Are You Overpaid? Your Board Thinks So.
It's bad enough — if you're a C.E.O. — that so many people think that a lot of American executives are overpaid. Shareholder activists complain, about it. Academics write books about it. Journalists compile lists about it. Politicians make hay with it.
Now chief executives' own bosses are piling on.
One in three directors of U.S.-based public companies say that C.E.O. pay is "too high in most cases."
This information comes in a survey conducted jointly by Heidrick & Struggles, the executive recruitment firm, and the Center for Effective Organizations at the University of Southern California's Marshall School of Business.
"What the survey unmistakably shows is that the issues are a growing concern even among the people most responsible for dealing with them: the board members of public companies," said Edward Lawler, a professor of management and organizational behavior at the Marshall School.
Concern over top executive pay rose in the latest survey, the 10th annual report. Between 1998 and 2001, 25 percent of board members who responded said they believed chief executive compensation was too high.
Muddying the water somewhat — it was a seven-page survey — was the response by nearly 52 percent of directors that C.E.O. compensation is "about right except for a few high-profile cases."
A Portfolio.com interactive feature compares the $96 million five-year package that Lazard recently gave its C.E.O., Bruce Wasserstein, with those of other Wall Street titans.
When it came to explaining why C.E.O. compensation continued to increase, board members split the blame between compensation consulting firms and new incentive compensation programs.
"It is interesting that even though it is boards that determine the level of executive compensation, they still point to the important role consulting firms play," said Ted Dysart, a managing director of Heidrick & Struggles.
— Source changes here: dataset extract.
Simulation summary

C interstitial at the (112)[1-10] symmetric tilt GB in θ-CuAl2 (areal solute density 1/0.83 nm⁻²) was studied in RPBE (remark: not checked against measurements; the fracture surfaces are metastable), where its Rice-Wang ΔW_sep per solute, no solute migration to a better surface site after cleavage (< 0 embrittling) equals 0.02 eV.
substitutional P on Si sites at the (114)[1-10] symmetric tilt grain boundary of C11b-WSi2 (areal solute density 1/0.82 nm⁻²) was studied in PBEsol (remark: not checked against measurements), where its Rice-Wang strengthening energy per solute atom (positive = strengthening, negative = embrittling), solute in its most stable site on either fracture surface equals -0.76 eV.
Within r2SCAN, Si substituting for Sc at the Al3Sc(111)/N-terminated TiN(111) coincidence interface (Γ = 1/0.87 atoms/nm², 1:4 interface supercell, twisted by 0°, TiN lattice strained -3.4% and -3.4%) (remark: this method missed its lab check; an idealized interface, with no sites tried inside the TiN; the conductor would break within itself first) is found to have a Rice-Wang ΔW_sep per solute, solute retained on the cleaved Al3Sc surface (< 0 embrittling) of -0.19 eV and a segregation-induced change in W_sep per unit area (solute staying on the Al3Sc fracture surface) of -0.04 J/m2.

Nine out of 10 directors replying to the survey thought that C.E.O. pay should be no more than two to three times higher than the next highest paid executive. Some 85 percent said the spread was about right in their own firm.
The survey was sent 15,000 directors at 2,000 of the nation's largest public companies; 768 directors at 660 companies responded.
The survey also found that directors were generally dissatisfied with the Securities and Exchange Commission's disclosure rules on executive compensation.
Only 11.6 percent said that the information was easily understood, and just 1 in 10 said the information explained how compensation decisions were made.